Once we compared both printouts side by side, she was astonished of how she had forgot how good a printed black&white picture coming from film could be !
 
We live in a world where, 'instant gratification', is now the preferred norm, people find it strange that some still shoot with film and 'wait for the results, they mostly fail appreciate the effort that goes into the process of shooting film and at worst do not care. Your philosophy of, 'shoot for yourself and if others appreciate it then all the better', is a good outlook to have
 
I think I can understand your family's position when it can take up to a month to develop the photos and then they are put on a website that most folks have no interest in using, especially with how bad Flickr has gotten.

Film can be almost as fast as digital, if you put in the effort to make it so. I sometimes beat my digital-shooting friends to the punch - developing and scanning photos before they can parse through their hundreds of RAW files. Film has an inherent advantage in pre-exposure culling in that regard. And then obviously just upload things to Facebook, not Flickr.
 
Yes, I've had the same experiences. In the race to "get it captured and prove it happened", a camera photographer will not win. What I've noticed is people shoot the cellphone shot, always just a posed snap of everyone huddled in front of a sign or in a bar, then hold the phone up for everyone to see! It's like using the cell phone as a mirror, to check your clothes and makeup - just then and there. After that, it's only purpose is to post on Facebook later for the bragging rights: "I was at Bubba Gump's Shrimp....I was on the beach at sunset....I had to drive to Omaha...."

There....is....NOTHING....photographic....about ....it. People aren't looking at composition, lighting, mood, nothing but "proof I was there."
 
If your enjoyment of photography is in having people tell you how much they enjoy your photographs of them and their family, quit the film business entirely and get a good smartphone. You can make superb photographs with a good smartphone and some decent software and you'll be right in there on timeliness to satisfy your family's desire for pictures 'at the moment'.

If however you derive great satisfaction from making good quality photographs with a fine camera, either digital or film, and making beautiful prints from them, then do what you like to do and don't worry about whether anyone else in the universe even notices.

G
 
+1 to Godfrey.

Try delivering prints, even small 4x6's, to people. Digital is just so much more convenient and efficient to fulfill the instant gratification that I lust.
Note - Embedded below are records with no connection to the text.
Relaxed structures from a DFT study of these cases:
- TaCl5 adsorbed on bare W(110)
- the reaction TaCl5 → TaCl4* + Cl* on bare W(110)

They can include metastable forms and reference structures, such as a clean host or a free molecule. Learned potentials proposed many of the starting structures, and made any amorphous part.

A slab (Cl5TaW64), relaxed in r2SCAN+rVV10 with the first 32 atoms held:
70
Lattice="10.9511 0 0 -3.6504 10.3248 0 0 0 25" pbc="T T F"
W 0.913 1.291 6
W 3.65 1.291 6
W 6.388 1.291 6
W 9.126 1.291 6
W 0 3.872 6
W 2.738 3.872 6
W 5.476 3.872 6
W 8.213 3.872 6
W -0.913 6.453 6
W 1.825 6.453 6
W 4.563 6.453 6
W 7.301 6.453 6
W -1.825 9.034 6
W 0.913 9.034 6
W 3.65 9.034 6
W 6.388 9.034 6
W 0 0 8.235
W 2.738 0 8.235
W 5.476 0 8.235
W 8.213 0 8.235
W -0.913 2.581 8.235
W 1.825 2.581 8.235
W 4.563 2.581 8.235
W 7.301 2.581 8.235
W -1.825 5.162 8.235
W 0.913 5.162 8.235
W 3.65 5.162 8.235
W 6.388 5.162 8.235
W -2.738 7.744 8.235
W 0 7.744 8.235
W 2.738 7.744 8.235
W 5.476 7.744 8.235
W 0.908 1.277 10.47
W 3.643 1.288 10.482
W 6.373 1.299 10.476
W 9.122 1.293 10.472
W 2.722 3.842 10.459
W 0.001 3.869 10.486
W 5.467 3.878 10.471
W 8.2 3.884 10.476
W -0.898 6.445 10.482
W 1.814 6.461 10.473
W 4.585 6.477 10.459
W 7.301 6.461 10.482
W -1.818 9.029 10.479
W 0.925 9.023 10.483
W 3.653 9.034 10.486
W 6.399 9.043 10.47
W 8.212 0.032 12.62
W 7.294 2.586 12.616
W 10.008 2.572 12.62
W -1.811 5.152 12.627
W 3.64 5.17 12.553
W -2.736 7.743 12.626
W 0.026 7.725 12.646
W -3.645 10.321 12.622
W -0.911 10.323 12.626
W 1.839 10.315 12.628
W 1.812 2.555 12.668
W 4.565 2.576 12.739
W 0.884 5.158 12.715
W 6.394 5.163 12.738
W 2.733 7.772 12.716
W 5.496 7.764 12.668
Cl 1.554 3.837 14.818
Cl 4.203 7.578 14.819
Ta 4.207 4.771 15.04
Cl 4.571 2.442 15.306
Cl 6.523 5.203 15.306
Cl 3.165 5.502 16.995

A slab (Cl5TaW64), relaxed in r2SCAN+rVV10 with the first 32 atoms held:
70
Lattice="10.9511 0 0 -3.6504 10.3248 0 0 0 25" pbc="T T F"
W 0.913 1.291 6
W 3.65 1.291 6
W 6.388 1.291 6
W 9.126 1.291 6
W 0 3.872 6
W 2.738 3.872 6
W 5.476 3.872 6
W 8.213 3.872 6
W -0.913 6.453 6
W 1.825 6.453 6
W 4.563 6.453 6
W 7.301 6.453 6
W -1.825 9.034 6
W 0.913 9.034 6
W 3.65 9.034 6
W 6.388 9.034 6
W 0 0 8.235
W 2.738 0 8.235
W 5.476 0 8.235
W 8.213 0 8.235
W -0.913 2.581 8.235
W 1.825 2.581 8.235
W 4.563 2.581 8.235
W 7.301 2.581 8.235
W -1.825 5.162 8.235
W 0.913 5.162 8.235
W 3.65 5.162 8.235
W 6.388 5.162 8.235
W -2.738 7.744 8.235
W 0 7.744 8.235
W 2.738 7.744 8.235
W 5.476 7.744 8.235
W 0.933 1.277 10.484
W 3.665 1.282 10.492
W 6.402 1.315 10.468
W 9.133 1.29 10.48
W 0.009 3.859 10.468
W 2.736 3.873 10.469
W 5.473 3.876 10.479
W 8.231 3.88 10.468
W -0.92 6.445 10.458
W 1.811 6.463 10.48
W 4.545 6.462 10.474
W 7.289 6.454 10.466
W -1.811 9.023 10.485
W 0.917 9.034 10.483
W 3.645 9.047 10.481
W 6.394 9.033 10.477
W 10.031 2.55 12.638
W 1.827 2.566 12.632
W 4.506 2.646 12.636
W 7.336 2.574 12.645
W 0.918 5.103 12.608
W 9.102 5.131 12.581
W 3.656 5.169 12.624
W 6.371 5.18 12.617
W 5.478 7.738 12.629
W 8.173 7.734 12.623
W -3.633 10.321 12.637
W 4.627 10.288 12.629
W -0.041 7.683 12.68
W 1.866 10.322 12.712
W 2.698 7.775 12.777
W -0.878 10.286 12.784
Cl 5.848 1.861 14.515
Ta 1.091 9.021 14.962
Cl -0.407 7.142 15.122
Cl 2.911 7.341 15.209
Cl 2.746 0.09 15.282
Cl 2.034 9.986 16.862

A slab (Cl5TaW64), relaxed in r2SCAN+rVV10 with the first 32 atoms held:
70
Lattice="10.9511 0 0 -3.6504 10.3248 0 0 0 25" pbc="T T F"
W 0.913 1.291 6
W 3.65 1.291 6
W 6.388 1.291 6
W 9.126 1.291 6
W 0 3.872 6
W 2.738 3.872 6
W 5.476 3.872 6
W 8.213 3.872 6
W -0.913 6.453 6
W 1.825 6.453 6
W 4.563 6.453 6
W 7.301 6.453 6
W -1.825 9.034 6
W 0.913 9.034 6
W 3.65 9.034 6
W 6.388 9.034 6
W 0 0 8.235
W 2.738 0 8.235
W 5.476 0 8.235
W 8.213 0 8.235
W -0.913 2.581 8.235
W 1.825 2.581 8.235
W 4.563 2.581 8.235
W 7.301 2.581 8.235
W -1.825 5.162 8.235
W 0.913 5.162 8.235
W 3.65 5.162 8.235
W 6.388 5.162 8.235
W -2.738 7.744 8.235
W 0 7.744 8.235
W 2.738 7.744 8.235
W 5.476 7.744 8.235
W 0.899 1.283 10.47
W 3.646 1.291 10.469
W 6.389 1.29 10.465
W 9.126 1.285 10.469
W -0.003 3.853 10.482
W 2.727 3.885 10.474
W 5.463 3.88 10.481
W 8.223 3.868 10.49
W 7.314 6.445 10.479
W -0.913 6.46 10.482
W 1.844 6.468 10.476
W 4.563 6.459 10.485
W -1.821 9.031 10.473
W 0.913 9.035 10.481
W 3.66 9.044 10.47
W 6.388 9.029 10.481
W 5.469 0.016 12.622
W 8.208 0.001 12.627
W 4.577 2.564 12.604
W 7.279 2.565 12.614
W 0.97 5.228 12.64
W 6.417 5.155 12.629
W 5.468 7.726 12.63
W 8.22 7.721 12.643
W -0.894 10.307 12.648
W 7.277 10.315 12.61
W 1.791 2.55 12.673
W -0.901 2.568 12.703
W 9.104 5.163 12.699
W -0.063 7.801 12.672
W 2.766 7.76 12.658
W 3.691 5.123 12.757
Cl 1.24 7.002 14.631
Cl -1.096 3.863 14.839
Ta 1.688 4.113 14.943
Cl 2.225 1.792 15.149
Cl 3.864 5.023 15.285
Cl 1.003 4.594 17.148

A slab (Cl5TaW64), relaxed in r2SCAN+rVV10 with the first 32 atoms held:
70
Lattice="10.9511 0 0 -3.6504 10.3248 0 0 0 25" pbc="T T F"
W 0.913 1.291 6
W 3.65 1.291 6
W 6.388 1.291 6
W 9.126 1.291 6
W 0 3.872 6
W 2.738 3.872 6
W 5.476 3.872 6
W 8.213 3.872 6
W -0.913 6.453 6
W 1.825 6.453 6
W 4.563 6.453 6
W 7.301 6.453 6
W -1.825 9.034 6
W 0.913 9.034 6
W 3.65 9.034 6
W 6.388 9.034 6
W 0 0 8.235
W 2.738 0 8.235
W 5.476 0 8.235
W 8.213 0 8.235
W -0.913 2.581 8.235
W 1.825 2.581 8.235
W 4.563 2.581 8.235
W 7.301 2.581 8.235
W -1.825 5.162 8.235
W 0.913 5.162 8.235
W 3.65 5.162 8.235
W 6.388 5.162 8.235
W -2.738 7.744 8.235
W 0 7.744 8.235
W 2.738 7.744 8.235
W 5.476 7.744 8.235
W 0.893 1.305 10.484
W 3.636 1.294 10.468
W 6.383 1.281 10.458
W 9.111 1.3 10.486
W -0.013 3.883 10.492
W 2.74 3.87 10.469
W 5.489 3.862 10.48
W 8.211 3.876 10.483
W 4.578 6.439 10.474
W -0.894 6.474 10.468
W 1.83 6.452 10.479
W 7.314 6.452 10.481
W -1.828 9.041 10.48
W 3.656 9.024 10.466
W 6.385 9.04 10.477
W 0.914 9.054 10.468
W 10.942 0.015 12.636
W 1.81 2.578 12.632
W 4.505 2.567 12.609
W 0.993 5.13 12.635
W 3.655 5.17 12.624
W 2.76 7.733 12.618
W 5.47 7.744 12.629
W -0.018 7.774 12.645
W 8.158 7.792 12.629
W -0.94 10.308 12.638
W 1.803 10.292 12.581
W 4.568 10.283 12.623
W 7.257 2.523 12.681
W 9.11 5.2 12.712
W 9.989 2.601 12.784
W 6.431 5.136 12.776
Cl -0.194 6.134 14.515
Ta 8.143 4.035 14.962
Cl 6.87 1.997 15.123
Cl 5.952 5.192 15.209
Cl -0.829 2.618 15.282
Cl 8.738 5.245 16.863

A slab (Cl5TaW64), relaxed in r2SCAN+rVV10 with the first 32 atoms held:
70
Lattice="10.9511 0 0 -3.6504 10.3248 0 0 0 25" pbc="T T F"
W 0.913 1.291 6
W 3.65 1.291 6
W 6.388 1.291 6
W 9.126 1.291 6
W 0 3.872 6
W 2.738 3.872 6
W 5.476 3.872 6
W 8.213 3.872 6
W -0.913 6.453 6
W 1.825 6.453 6
W 4.563 6.453 6
W 7.301 6.453 6
W -1.825 9.034 6
W 0.913 9.034 6
W 3.65 9.034 6
W 6.388 9.034 6
W 0 0 8.235
W 2.738 0 8.235
W 5.476 0 8.235
W 8.213 0 8.235
W -0.913 2.581 8.235
W 1.825 2.581 8.235
W 4.563 2.581 8.235
W 7.301 2.581 8.235
W -1.825 5.162 8.235
W 0.913 5.162 8.235
W 3.65 5.162 8.235
W 6.388 5.162 8.235
W -2.738 7.744 8.235
W 0 7.744 8.235
W 2.738 7.744 8.235
W 5.476 7.744 8.235
W 0.916 1.293 10.48
W 3.653 1.292 10.467
W 6.403 1.278 10.491
W 9.126 1.293 10.474
W -0.003 3.869 10.48
W 2.737 3.869 10.474
W 5.461 3.884 10.49
W 8.211 3.87 10.467
W 1.82 6.436 10.468
W -0.923 6.462 10.48
W 4.54 6.455 10.473
W 7.304 6.454 10.477
W -1.814 9.026 10.48
W 0.91 9.033 10.477
W 3.674 9.032 10.473
W 6.394 9.051 10.468
W 0.014 0.033 12.601
W 2.743 0.006 12.634
W 5.443 0.029 12.608
W 1.839 2.579 12.632
W 4.555 2.579 12.628
W 7.31 2.583 12.628
W 10.026 2.583 12.632
W 0.898 5.129 12.601
W 6.421 5.133 12.608
W 9.122 5.155 12.635
W 2.692 7.709 12.63
W 5.521 7.778 12.63
W -2.705 7.728 12.689
W -0.033 7.758 12.689
W 3.65 5.18 12.782
W 4.565 10.306 12.783
Ta 4.11 7.742 14.938
Cl 6.62 7.601 14.962
Cl 1.601 7.887 14.964
Cl 3.902 5.286 15.228
Cl 4.311 10.2 15.228
Cl 4.111 7.742 17.338

A slab (Cl5TaW64), relaxed in r2SCAN+rVV10 with the first 32 atoms held:
70
Lattice="10.9511 0 0 -3.6504 10.3248 0 0 0 25" pbc="T T F"
W 0.913 1.291 6
W 3.65 1.291 6
W 6.388 1.291 6
W 9.126 1.291 6
W 0 3.872 6
W 2.738 3.872 6
W 5.476 3.872 6
W 8.213 3.872 6
W -0.913 6.453 6
W 1.825 6.453 6
W 4.563 6.453 6
W 7.301 6.453 6
W -1.825 9.034 6
W 0.913 9.034 6
W 3.65 9.034 6
W 6.388 9.034 6
W 0 0 8.235
W 2.738 0 8.235
W 5.476 0 8.235
W 8.213 0 8.235
W -0.913 2.581 8.235
W 1.825 2.581 8.235
W 4.563 2.581 8.235
W 7.301 2.581 8.235
W -1.825 5.162 8.235
W 0.913 5.162 8.235
W 3.65 5.162 8.235
W 6.388 5.162 8.235
W -2.738 7.744 8.235
W 0 7.744 8.235
W 2.738 7.744 8.235
W 5.476 7.744 8.235
W 0.924 1.289 10.466
W 3.668 1.281 10.474
W 6.402 1.281 10.48
W 9.133 1.298 10.458
W -0.018 3.864 10.468
W 2.74 3.868 10.479
W 5.477 3.87 10.469
W 8.205 3.884 10.469
W 1.812 6.428 10.468
W -0.92 6.454 10.48
W 4.548 6.461 10.492
W 7.28 6.467 10.484
W -1.831 9.036 10.477
W 0.918 9.022 10.481
W 3.646 9.035 10.483
W 6.374 9.045 10.485
W 0.041 0.009 12.623
W 2.735 0.006 12.629
W -0.89 2.613 12.581
W 1.842 2.564 12.617
W 4.557 2.574 12.624
W 7.294 2.641 12.609
W 3.708 5.098 12.636
W -1.818 5.194 12.637
W 0.878 5.169 12.645
W 6.387 5.177 12.632
W 8.196 7.747 12.636
W -0.064 7.78 12.63
W 8.253 0.061 12.681
W 2.697 7.746 12.711
W 5.441 7.783 12.784
W 1.864 10.294 12.777
Cl 2.365 5.882 14.515
Ta 3.473 9.046 14.962
Cl 8.622 0.598 15.122
Cl 5.303 0.4 15.209
Cl 5.469 7.652 15.282
Cl 2.533 8.083 16.864

A slab (Cl5TaW64), relaxed in r2SCAN+rVV10 with the first 32 atoms held:
70
Lattice="10.9511 0 0 -3.6504 10.3248 0 0 0 25" pbc="T T F"
W 0.913 1.291 6
W 3.65 1.291 6
W 6.388 1.291 6
W 9.126 1.291 6
W 0 3.872 6
W 2.738 3.872 6
W 5.476 3.872 6
W 8.213 3.872 6
W -0.913 6.453 6
W 1.825 6.453 6
W 4.563 6.453 6
W 7.301 6.453 6
W -1.825 9.034 6
W 0.913 9.034 6
W 3.65 9.034 6
W 6.388 9.034 6
W 0 0 8.235
W 2.738 0 8.235
W 5.476 0 8.235
W 8.213 0 8.235
W -0.913 2.581 8.235
W 1.825 2.581 8.235
W 4.563 2.581 8.235
W 7.301 2.581 8.235
W -1.825 5.162 8.235
W 0.913 5.162 8.235
W 3.65 5.162 8.235
W 6.388 5.162 8.235
W -2.738 7.744 8.235
W 0 7.744 8.235
W 2.738 7.744 8.235
W 5.476 7.744 8.235
W 0.909 1.29 10.476
W 3.639 1.291 10.467
W 6.384 1.295 10.481
W 9.129 1.29 10.454
W -0.019 3.851 10.457
W 2.734 3.872 10.492
W 5.465 3.882 10.492
W 8.206 3.872 10.485
W -0.909 6.446 10.481
W 1.824 6.453 10.486
W 4.563 6.458 10.494
W 7.299 6.463 10.454
W -1.817 9.026 10.468
W 0.92 9.034 10.482
W 6.388 9.037 10.478
W 3.672 9.052 10.454
W 0.028 0.023 12.619
W 2.74 0.008 12.629
W 5.424 0.029 12.614
W 8.186 0.023 12.643
W 7.345 2.501 12.63
W -0.888 2.559 12.648
W 1.886 2.559 12.637
W 9.055 5.205 12.623
W 8.21 7.747 12.609
W 4.537 2.601 12.685
W 0.903 5.136 12.691
W 6.358 5.181 12.667
W 5.553 7.692 12.657
W 0.001 7.761 12.748
W 2.723 7.788 12.691
W 3.57 5.197 12.77
Cl 6.142 3.431 14.548
Cl -0.807 4.177 14.595
Cl 4.431 8.743 14.585
Ta 1.765 6.498 14.74
Cl 3.676 5.297 15.427
Cl -0.178 7.726 15.357

A slab (Cl5TaW64), relaxed in r2SCAN+rVV10 with the first 32 atoms held:
70
Lattice="10.9511 0 0 -3.6504 10.3248 0 0 0 25" pbc="T T F"
W 0.913 1.291 6
W 3.65 1.291 6
W 6.388 1.291 6
W 9.126 1.291 6
W 0 3.872 6
W 2.738 3.872 6
W 5.475 3.872 6
W 8.213 3.872 6
W -0.913 6.453 6
W 1.825 6.453 6
W 4.563 6.453 6
W 7.301 6.453 6
W -1.825 9.034 6
W 0.913 9.034 6
W 3.65 9.034 6
W 6.388 9.034 6
W 0 0 8.235
W 2.738 0 8.235
W 5.476 0 8.235
W 8.213 0 8.235
W -0.913 2.581 8.235
W 1.825 2.581 8.235
W 4.563 2.581 8.235
W 7.301 2.581 8.235
W -1.825 5.162 8.235
W 0.913 5.162 8.235
W 3.65 5.162 8.235
W 6.388 5.162 8.235
W -2.738 7.744 8.235
W 0 7.744 8.235
W 2.738 7.744 8.235
W 5.475 7.744 8.235
W 0.918 1.28 10.466
W 3.647 1.296 10.477
W 6.385 1.297 10.48
W 9.127 1.31 10.468
W -0.005 3.862 10.458
W 2.723 3.881 10.486
W 5.456 3.887 10.484
W 8.199 3.876 10.469
W -0.899 6.443 10.48
W 1.823 6.457 10.483
W 4.55 6.464 10.493
W 7.303 6.452 10.469
W -1.81 9.021 10.475
W 0.926 9.033 10.481
W 6.392 9.033 10.479
W 3.669 9.056 10.469
W 2.732 0.001 12.629
W 5.42 0.049 12.63
W 8.195 0.031 12.646
W 1.83 2.54 12.623
W 10.016 2.549 12.581
W 4.554 2.597 12.637
W 7.274 2.564 12.638
W 9.068 5.148 12.609
W 6.373 5.159 12.632
W 5.556 7.711 12.636
W -2.733 7.751 12.625
W -3.628 10.315 12.618
W 0.869 5.104 12.681
W 2.721 7.781 12.713
W 3.602 5.182 12.784
W 0.042 7.717 12.777
Cl 4.369 8.715 14.515
Ta 1.754 6.615 14.963
Cl 0.481 4.578 15.122
Cl -0.435 7.773 15.21
Cl 3.734 5.199 15.283
Cl 2.349 7.823 16.865

A slab (Cl5TaW64), relaxed in r2SCAN+rVV10 with the first 32 atoms held:
70
Lattice="10.9511 0 0 -3.6504 10.3248 0 0 0 25" pbc="T T F"
W 0.913 1.291 6
W 3.65 1.291 6
W 6.388 1.291 6
W 9.126 1.291 6
W 0 3.872 6
W 2.738 3.872 6
W 5.476 3.872 6
W 8.213 3.872 6
W -0.913 6.453 6
W 1.825 6.453 6
W 4.563 6.453 6
W 7.301 6.453 6
W -1.825 9.034 6
W 0.913 9.034 6
W 3.65 9.034 6
W 6.388 9.034 6
W 0 0 8.235
W 2.738 0 8.235
W 5.476 0 8.235
W 8.213 0 8.235
W -0.913 2.581 8.235
W 1.825 2.581 8.235
W 4.563 2.581 8.235
W 7.301 2.581 8.235
W -1.825 5.162 8.235
W 0.913 5.162 8.235
W 3.65 5.162 8.235
W 6.388 5.162 8.235
W -2.738 7.744 8.235
W 0 7.744 8.235
W 2.738 7.744 8.235
W 5.476 7.744 8.235
W 6.403 1.321 10.449
W 0.927 1.278 10.484
W 3.648 1.287 10.467
W 9.131 1.289 10.474
W 0.003 3.861 10.465
W 2.736 3.874 10.476
W 5.471 3.877 10.489
W 8.212 3.883 10.492
W -0.916 6.448 10.465
W 1.813 6.466 10.484
W 4.553 6.464 10.484
W 7.292 6.465 10.461
W -1.811 9.025 10.487
W 0.912 9.033 10.482
W 3.649 9.044 10.469
W 6.393 9.036 10.475
W 0.001 0.003 12.628
W 5.495 0.019 12.618
W 8.219 0.004 12.628
W 1.834 2.589 12.628
W 4.535 2.611 12.641
W 10.037 2.574 12.639
W 0.913 5.12 12.623
W 9.117 5.139 12.593
W 3.599 5.202 12.624
W 5.471 7.732 12.625
W 8.167 7.73 12.62
W 7.348 2.54 12.652
W 6.366 5.189 12.675
W -0.049 7.695 12.704
W 2.717 7.78 12.774
W -0.883 10.315 12.765
Cl 6.036 3.468 14.552
Ta 1.106 9.301 14.929
Cl -0.312 7.308 15.142
Cl 2.633 0.162 15.267
Cl 2.916 7.674 15.272
Cl 5.833 0.456 16.334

But nothing beats prints in the long-run (even better if you can wet print and frame it!).
 
If however you derive great satisfaction from making good quality photographs with a fine camera, either digital or film, and making beautiful prints from them, then do what you like to do and don't worry about whether anyone else in the universe even notices.
Not only is this very solid advice about how to deal with being behind the curve, it's also a very good recipe for creating your very best images..

Far too much potential and talent is spoiled by catering to other people's whimsies.